#### [Activity]
Check the three statements against the comment thread on budget cuts below, answering yes or no for each and quoting the exact words that decide it.
1. The thread says that two aircraft carriers and one hundred F35C should be protected at all costs.
2. The thread puts the size of the cut at 10%.
3. According to the thread, a "divine fiat" declaration has the advantage of skipping the drama.

#### [Document text]

There’s no need for a theoretical framework. I wrote it’s a proved “practical” way.
In theory, it’s utterly inefficient unless you include much more variables than any model should have.
@ Jackstaff re single class
Won’t happen. As I have said before there are reasons why Vanguards are that big. The big savings as Astute has shown in sharing reactor and other technologies etc. You can’t expect a Transit to carry the same load a 7.5t lorry…….
S O said “Trust me, I’m an economist.”
Chris B, Jed, and I do the funnies around here matey.
@ S O
Really? I don’t remember seeing that perscription being handed around the whole of Europe.
You said it’s been proved as the most practical method, which means that if true then someone would have sat down and codified it into an economic model for others to use. Or even better, would have sold it on in book form as a perfect economic handbook for governments.
Back in reality, all you’re doing is forcing an inefficient cut in resources across every department. If you’re cutting money then there has to be a reason why, that why being to meet a target sum of savings.
You do not reach the best balance between achieving that target while minimising disruption to the wider economy by just telling each department that they have to cut an arbitrary percentage from their budgets.
Rather, you identify how much money you need to save and then you find the right areas to cut across the broad spectrum of government.
I think something we can all agree on is that the two aircraft carriers, and the one hundred F35C, should be protected at all costs.
This 5% cut is a little like the governmnt saying “dammit, we forgot to factor in the self-fueled inflation we created with our quantitive easing”.
Actually Chris, SO has a point. If there was an audit on what to cut, a government with a history of departmental infighting is going to explode in a smear campaign and a “to the death!” defence of their hobby horses, a “divine fiat” declaration has the advantage of skipping the drama and force internal cuts instead of departments looking to cut other departments. Sad but true, we all have our hobby horses.
BB,
I wish ’twere so and “at all costs really shouldn’t enter into it, even from within HMG’s overall budget there are funds to work with. That will, sadly, launch another round of debate (wait a maximum of three comments) but there are a number of strategic choices like that, not just in defence, that could be funded simply by turning aside this blanket approach, stopping with the austerity-for-its-own-sake (the other way to pay down debt is by generating more GDP and setting up structured funding lines for repayment S. Korea style, not to mention getting the b(w)ankers to pony up for the trillion quid on top they caused in ’08.) But those are quite beyond the scope of what Georgy Boy is trying to accomplish.
X,
“Chris B., Jed and I do the humour around here matey.”

#### [Listed entries]
First-principles data

1. Rb2LiTaO4 (space group I-4): r2SCAN+rVV10 formation energy -2.5 eV/atom
2. YSc4Si3 (space group P1): DFT (PBE) formation energy -0.7 eV/atom
3. Li3La3Sb4 (space group I-43d): r2SCAN meta-GGA formation energy -1.0 eV/atom
4. Ti5Sn2S12 (space group C2/m): r2SCAN+rVV10 formation energy -1.3 eV/atom
5. TaIr6Zn (space group Fm-3m): DFT (PBE) formation energy -0.3 eV/atom
6. Sm2Au2CdH2 (space group P4/mbm): r2SCAN meta-GGA formation energy -0.6 eV/atom
7. Y2Zr5O13 (space group P1): DFT (PBE) formation energy -3.5 eV/atom
8. Rb2PdI4 (space group I4/mmm): r2SCAN meta-GGA formation energy -1.1 eV/atom
9. Sr2CrTaO6 (space group I4/m): r2SCAN meta-GGA formation energy -3.2 eV/atom
10. HfMnH7 (space group R3m): DFT (PBE) formation energy -0.2 eV/atom
11. Th2NiP2 (space group P63/mmc): r2SCAN meta-GGA formation energy -1.5 eV/atom
12. Y3MgH4 (space group P4/mmm): r2SCAN meta-GGA formation energy -0.6 eV/atom
13. LiMnRuCl6 (space group C2): r2SCAN+U+rVV10 formation energy -1.3 eV/atom
14. ordered CsI0.75Cl0.25 (space group P4/mmm): r2SCAN+rVV10 formation energy -1.9 eV/atom
15. Ba2CuAuO2 (space group R-3m): r2SCAN meta-GGA formation energy -1.7 eV/atom
16. VMoO2F4 (space group I4/m): r2SCAN+rVV10 formation energy -2.7 eV/atom
17. InBS3 (space group R-3c): r2SCAN meta-GGA formation energy -0.6 eV/atom
18. ordered BiOBr0.5Cl0.5 (space group P4mm): r2SCAN+D4 formation energy -1.4 eV/atom
19. Ge2As2Te (space group Cmc2_1): r2SCAN+rVV10 formation energy 0.0 eV/atom
20. KP2O5F (space group P1): r2SCAN meta-GGA formation energy -2.4 eV/atom
21. Cs3V2O5F4 (space group P1): r2SCAN meta-GGA formation energy -2.7 eV/atom
22. RbInSe2 (space group I-42d): r2SCANh formation energy -1.1 eV/atom
23. Fe6Co9Cu (space group P4/mmm): r2SCAN meta-GGA formation energy -0.1 eV/atom
24. MnIF7 (space group C2/m): r2SCAN meta-GGA formation energy -2.0 eV/atom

Computed values

formula  space group  system  theory  remark  electron band mass [m_0]
orthorhombic BaCu2SnSe4  #40  -1% (001) biaxial strain  DFT (PBE)  -  0.12
tetragonal Pb2ZrTiO6  #123  -  DFT (PBEsol)  doubtful  0.75
tetragonal CaSnTi2O6  #99  -  DFT (PBEsol)  doubtful  0.83
Ge2STe  Cm  -2% biaxial strain in the (100) plane  DFT (PBEsol)  doubtful  0.17
triclinic La3Y3TaNbO14  #1  -1.6% (001) biaxial strain  SCAN  doubtful  1.90
half-Heusler TiNiSi  -  -  LAK  -  1.00
hexagonal LiZnSb  -  -  r2SCAN meta-GGA  doubtful  0.14
monoclinic ordered ZnSe0.5Te0.5  #6  -  SCAN  -  0.11
orthorhombic AlGa2P2As  #44  -  DFT (PBE)  -  0.11
trigonal Pb6S5Te  #156  -  DFT (PBE)  -  0.28
monoclinic Ti3N2O3  #8  +1% (010) biaxial strain  DFT (PBE)  -  0.88
ilmenite NaSbO3  R-3  +0.5% biaxial strain in the (0001) plane  r2SCAN meta-GGA  -  0.40
Ba2ZrTiO6  P4/mmm  +2% uniaxial strain along [001]  DFT (PBEsol)  -  0.60
InSe  -  nanosheet, biaxial strain ε_∥ = -0.75%  DFT-LDA  -  0.17
tetragonal ZrOS  #119  -  DFT (PBEsol)  doubtful: the gap is so narrow that the bands may be inverted  0.17
rhombohedral Hf2ZrGeO8  #160  -  DFT (PBE)  -  2.08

Simulation summary

## orthorhombic SnPb2S3 in Immm
PBEsol results
ρ_calc: 6.958 g cm⁻³
⟨dNN⟩: 2.902 Å
lattice parameter a: 4.135 Å
b lattice parameter: 5.851 Å
c: 12.41 Å
⟨dNN⟩ (Pb site, 6-fold coordination): 2.941 Å

## tetragonal LuNiF6 in P42/mcm
r²SCAN results
magnetic moment per atom: 0.38 μ_B/atom

## WMo3S2Te6 in P-6m2
rev-vdW-DF2 results
ΔEf: -0.35 eV atom⁻¹

## Pb3ZrTi2O9 in Pmm2, +0.75% uniaxial strain along [100]
LDA results
calculated Eg (direct): 2.183 eV

## monoclinic HfSSe in C2/m
PBE+D3(BJ) results
hole conductivity effective mass (directional harmonic mean): 0.278 m_e

## rhombohedral RuCoSi4 in R-3m
PBE results
mean atomic volume: 14.0 Å^3/atom

## monoclinic GeSiN2O in Cm, uniaxial strain ∥ [010]: +3%
MACE-MPA-0 (machine-learned potential) results
mean atomic volume: 13.3 Å^3/atom

## orthorhombic Cd3Zn3C2Te2 in Cmm2, biaxial ε∥ = +3.6%, (001) plane
PBE results
lattice parameter a: 7.495 Å
b lattice parameter: 8.626 Å
c: 6.680 Å
ρ_calc: 6.250 g cm⁻³
⟨dNN⟩: 2.353 Å
shortest center-to-vertex distance in the Te coordination polyhedron: 2.849 Å

## SnPb4STe4 in R3m
rev-vdW-DF2 results
ρ_calc: 7.653 g cm⁻³
⟨dNN⟩: 3.157 Å
lattice parameter a: 4.506 Å
c: 55.16 Å
⟨dNN⟩ (Pb site, 6-fold coordination): 3.215 Å

## monoclinic Na2CoSnO4 in C2/m, biaxial ε∥ = +2%, (001) plane
r²SCAN results
maximum first-shell bond length around cobalt: 2.181 Å
strain component in the direction normal to (001): -1.208 %

## wurtzite MgS
r²SCAN results
mean atomic volume: 22.6 Å^3/atom
lab value: MgS (Fm-3m): volume 17.61 Å³/atom (diffraction)

## cubic SrTiO3, uniaxial strain ∥ [111]: +1.5%
PBEsol results
effective mass of electrons: 0.55 m_e
lab value: SrTiO3 (Pm-3m): electron mass 1.8 mₑ (roughly, a density-of-states mass, at light doping, below 9 K, from the electronic specific heat, on Nb-doped single crystals)

## Pd2Ge in P63/mmc
TPSS results
DOS within ~0.2 eV of EF: 0.517 states/eV per atom

## hexagonal TaN in P63mc
PBEsol results
ρ_calc: 12.64 g cm⁻³
⟨dNN⟩: 1.968 Å
lattice parameter a: 3.124 Å
c: 6.061 Å
shortest Ta nearest-neighbor distance: 1.968 Å
lab value: TaN (phase not stated): density 13.7 g/cm³

## orthorhombic TaMoO4 in Cmmm
PBE results
remark: doubtful: it includes the strain energy of another functional's geometry
ΔEf: -2.18 eV atom⁻¹

## tetragonal ScOBiS2 in P4/nmm
MACE-MPA-0+D3(BJ) (machine-learned potential) results
remark: doubtful: the cell is unstable against strain in DFT
elastic tensor component C44: 4.47 GPa
polycrystalline Poisson's ratio ν (Hill average): 0.376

First-principles data

| crystal | symmetry | system | method | result |
|---|---|---|---|---|
| GaNbRh2 | No. 139 | (213)-oriented surface | r²SCAN | work function 4.52 eV |
| scheelite zirconium germanate | - | start: r²SCAN | G0W0 from r²SCAN | least direct gap by G0W0 from r2SCAN 6.52 eV; excess of the least direct gap over the band gap by G0W0 from r2SCAN 0.14 eV |
| C6Te2F12 | P21/c | (10-2) surface | r²SCAN+rVV10 | surface energy 0.11 J/m² |
| Co2MnGe | Fm-3m | - | r²SCAN | elongation of the equilibrium shape 1; flatness of the equilibrium shape 1; mean surface energy of the equilibrium shape 2.125 J/m²; formation energy of a 5 nm particle -0.078 eV per atom; sphericity of the equilibrium shape 0.94 |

| compound | symmetry | functional | volume [Å³/atom] |
|---|---|---|---|
| cubic CaCdAg₄ | F4̄3m, cubic | rSCAN | 20.4 |
| tetragonal ZrSi₃C₄ | P4̄m2, tetragonal | GFN1-xTB (tight binding) | 12.5 |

| crystal | case | functional | remark | quadrupole coupling C_Q of ¹⁷O [MHz] |
|---|---|---|---|---|
| a-InGaZnO4 | O atom (bonded to 1 In, 1 Ga and 1 Zn; 3.66 Å from the defect) (the higher in coupling of 2 such) at interstitial H (charge +1; as a hydroxyl; nearest metals Ga at 2.5 Å, Zn at 2.5 Å, Zn at 2.7 Å, Ga at 2.7 Å and Ga at 2.8 Å) | HSE06 on r2SCAN geometries | such values missed their lab check; a learned potential made the glass; includes a lasting rearrangement of the glass | 5.55 |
compound  space group  case  method  remark  vacuum work function [eV]  experimental value
Hf₂CN(10-10) surface  P-3m1  thickness t = 8.2 Å  LDA  -  3.04  -
CaCoNiAs₂(1 0 0) surface  I-4m2  thickness t = 6.0 Å  GGA-PBEsol  -  4.04  -
ZrTiGe₂Si₂(1 0 0) surface  C2  thickness t = 4.4 Å  GGA-PBEsol  -  4.17  -
ordered In₀.₅Ga₀.₅N(10-10) surface  R-3m  thickness t = 4.6 Å  GGA-PBE  -  4.92  -
ScInN2  -  (110) film, about 9 Å thick ({100} on the underlying cubic axes), with Y for the outermost Sc  GGA-PBE  -  3.26  -
ordered NiGe₀.₅Si₀.₅(1 0 0) surface  Pmn2₁  thickness t = 5.1 Å  GGA-PBEsol  -  4.63  -
Hf₄CN(1 0 0) surface  Cmmm  thickness t = 7.5 Å  GGA-PBEsol  -  3.68  -
CsCl-type cobalt aluminide(1 1 0) surface  -  thickness t = 7.9 Å  LDA  -  5.12  -
antimony(III) telluride (Sb₂Te₃)  Immm  (1 0 0) surface plane, thickness t = 6.5 Å  GGA-PBEsol  -  4.72  Sb2Te3 (R-3m): work function 4.45 eV
ordered Hf₀.₅Ti₀.₅Si(0 1 0) surface  Pmc2₁  thickness t = 10.3 Å  RPBE  -  3.53  -
Ni3Sn-type Mg₀.₇₅Cd₀.₂₅(0001) surface  -  thickness t = 7.7 Å  RPBE  -  3.24  -
SrCaNi₄As₄(0 1 0) surface  C2/m  thickness t = 8.2 Å  GGA-PBEsol  -  4.02  -
TaWTe₄  Cm  2D sheet, 1 ML  PBE+D3(BJ)  -  4.86  -
MoRu3  P63/mmc  (0001) surface, 6.5 Å film  r²SCAN  -  4.83  -
delta′-NbN  P63/mmc  (10-10) surface, 5.1 Å film  GGA-PBE  -  3.39  NbN (phase not stated): work function 3.92 eV
niobium iron antimonide (NbFeSb)  F-43m  (1 1 0) surface plane, thickness t = 8.4 Å  r²SCAN  doubtful  4.15  -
Formula  Space group  Case  Theory  Remark  Result  measured
CsScMnCl6  P312  -  PBEsol  without LO-TO splitting  top zone-centre optical mode 315 1/cm  -
NaBiHf2O6  Imm2  +2% uniaxial strain parallel to [001]  GW (G0W0 from r2SCAN)  -  computed minimum direct energy gap 4.907 eV  -
K3RbCdAs2  R3m  -  PBEsol  -  C13 6.74 GPa; C33 37.08 GPa; C44 4.89 GPa; VRH Poisson's ratio 0.288; aggregate compressional wave velocity V_P 2.969 km/s; transverse acoustic velocity v_T in polycrystalline form 1.621 km/s  -
Hg4ZnS4Te  Imm2  -  PBEsol  -  atomic volume 26 A^3/atom  -
Cd5Al3  P4/mmm  -  r2SCAN  -  ρ_calc 6.688 g/cc; average distance from each atom to its closest neighbor 3.013 Å; cell parameter a 6.066 Å; c-axis lattice parameter 4.339 Å; average first-shell bond length around the Cd site 3.190 Å  -
rutile-type zirconium dioxide  -  P = 6 GPa  HSE06+BSE  -  ground-state direct-exciton binding energy 0.390 eV; n_BSE(589 nm) 2.268  ZrO2 (cubic, Fm-3m) at ambient pressure: refractive index 2.16 (single crystal, at 589 nm, synthetic cubic zirconia gem)
NaKS  F-43m  -  PBEsol  -  average electron effective mass 0.32 m0  -
Cs2LiMoF6  Fm-3m  -  Hartree-Fock  -  largest local magnetic moment (spin contribution) 2.165 Bohr magnetons  -
Cd3GeI8  R-3m  -0.5% (0001) biaxial strain  r2SCAN+rVV10  -  atomic volume 36 A^3/atom  -
NaLiSnO3  C2  -  LDA  -  E_f -2.0 eV per atom  -
NaRhF6  R-3  -  r2SCAN  -  largest local magnetic moment (spin contribution) 1.103 Bohr magnetons  -
Ag2MnGeS4  I-4  -  HISS  -  computed E_gap 3.0 eV  -
Hf2TaAlC4  Pmmm  -  PET-OMAD-S (machine-learned potential)  -  E_f -0.5 eV per atom  -
Zn3Se2Te  Imm2  under biaxial strain of +3% in the (001) plane, other dimensions fixed  HSE06  -  computed E_gap 1.9 eV  -
Mg2PbGeP4  I-4  -  r2SCAN  -  wavenumber of the lowest-lying optical phonon at the Brillouin zone centre (negative if imaginary) 82.15 1/cm  -
Cd4SeO3  P-43m  -  LAK  -  formation energy referenced to the F-43m phases of CdSe and CdO 86.90 meV/atom  -
Mg2ZnS3  Cc  lattice fixed to that of Mg2ZnSe3  HSE06  without LO-TO splitting  top zone-centre optical mode 278 1/cm  -
Pb4GeSn3  Cmm2  -  LDA  -  θ_D^el 164.5 K  -
KZnHgAlS4  C2  -  r2SCAN  -  average electron effective mass 0.26 m0  -
RuPdZnGa  F-43m  -  r2SCAN  -  density of electronic states g(E) within roughly 0.2 eV on either side of the Fermi level 0.327 states/eV per atom; mean magnitude of the group velocity on the Fermi surface 6.638 10⁵ m/s; directionally averaged bare plasma frequency 5.605 eV; orientationally averaged ρλ figure of merit 11.79 10⁻¹⁶ Ω m²  -
ZrSn2Se6  R-3  -  rVV10  -  ρ_calc 5.486 g/cc; average distance from each atom to its closest neighbor 2.759 Å; cell parameter a 6.815 Å; c-axis lattice parameter 18.12 Å; Zr-site bond length averaged over the 6 nearest neighbours 2.751 Å  -
Zr2AgAs4  P-4m2  -  HSE12s+SOC  -  density of electronic states g(E) within roughly 0.2 eV on either side of the Fermi level 0.153 states/eV per atom  -
CaF2  P-62m  -  PBEsol  without LO-TO splitting  top zone-centre optical mode 424 1/cm  CaF2 (fluorite, Fm-3m): highest zone-centre phonon 320 cm⁻¹ (Raman spectroscopy)
La4SeO3  Pm-3m  -  PBEsol  -  E_f -2.4 eV per atom  -
TiAuZn2  F-43m  -  LAK  -  atomic volume 16 A^3/atom  -
CsSbTe2  R-3m  -  PBEsol  -  atomic volume 38 A^3/atom  -
Ti2Au  I4/mmm  -  PBEsol+DMFT  -  computed E_gap 0.0 eV  -
CrIrSe  Cmcm  on the lattice of CrIrTe  HSE06+D3(BJ)  -  density of electronic states g(E) within roughly 0.2 eV on either side of the Fermi level 0.222 states/eV per atom  -
Bi4As2Se3S  Cm  -  HSE06  doubtful: it includes the strain energy of another functional's geometry  E_f -0.2 eV per atom  -
LaAuAs  P3m1  -  PBEsol  -  θ_D^el 241.8 K  -
SnPtO4  Fdd2  -  PET-OMAD-S (machine-learned potential)  -  bulk modulus B 210 GPa  -
Na2NbO3F  I4mm  -  vdW-DF3-opt1  -  atomic volume 13 A^3/atom  -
Calculated properties

Crystal & Case & Theory & Remark & ¹⁷O quadrupolar coupling constant C_Q [MHz] \\
\hline
amorphous In-Ga-Zn oxide (In:Ga:Zn = 5:1:3) & O atom (bonded to 3 In and 1 Zn; 3.53 Å from the defect) at an O vacancy (charge +2; the missing O was bonded to 2 In and 1 Zn; nearest metals Zn at 2.2 Å, In at 2.3 Å, In at 2.7 Å, Zn at 3.2 Å and In at 3.3 Å) & LAK on r2SCAN geometries & such values missed their lab check; a learned potential made the glass & -1.11 \\
In$_2$O$_3$ with an amorphous structure & O atom (bonded to 4 In; 2.78 Å from the defect) (the higher in coupling of 2 such) at interstitial H (charge -1; as H on metal; nearest metals In at 1.8 Å, In at 2.3 Å, In at 2.5 Å, In at 2.5 Å and In at 3.2 Å) & HSE06 on r2SCAN geometries & such values missed their lab check; a learned potential made the glass; usually not the lowest form at this charge & 4.39 \\
amorphous mixed oxide of indium, gallium and zinc in the atomic proportions 2:1:2 & O atom (bonded to 1 In, 1 Ga and 1 Zn; 3.10 Å from the defect) at an O vacancy (charge 0; the missing O was bonded to 1 In, 1 Ga and 2 Zn; nearest metals Zn at 1.5 Å, Ga at 1.7 Å, In at 1.9 Å, Zn at 2.6 Å and Zn at 3.6 Å) & LAK on r2SCAN geometries & such values missed their lab check; a learned potential made the glass & 3.52 \\
amorphous In-Zn oxide (In:Zn = 1:3) & O atom (bonded to 1 In and 3 Zn; 3.03 Å from the defect) at an O vacancy (charge 0; the missing O was bonded to 2 In and 2 Zn; nearest metals Zn at 1.6 Å, Zn at 1.8 Å, In at 1.9 Å, In at 2.8 Å and Zn at 2.9 Å) & HSE06 on r2SCAN geometries & such values missed their lab check; a learned potential made the glass & -2.88 \\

{"compound": "Ag2ScF5", "space_group": "Immm", "system": "at 1.5 GPa", "method": "HSE06+BSE", "binding energy E_b of the lowest-energy direct exciton [eV]": 1.363}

#### [Your response]
1. Yes: "the two aircraft carriers, and the one hundred F35C, should be protected at all costs"
2. No: "This 5% cut"
3. Yes: "a “divine fiat” declaration has the advantage of skipping the drama"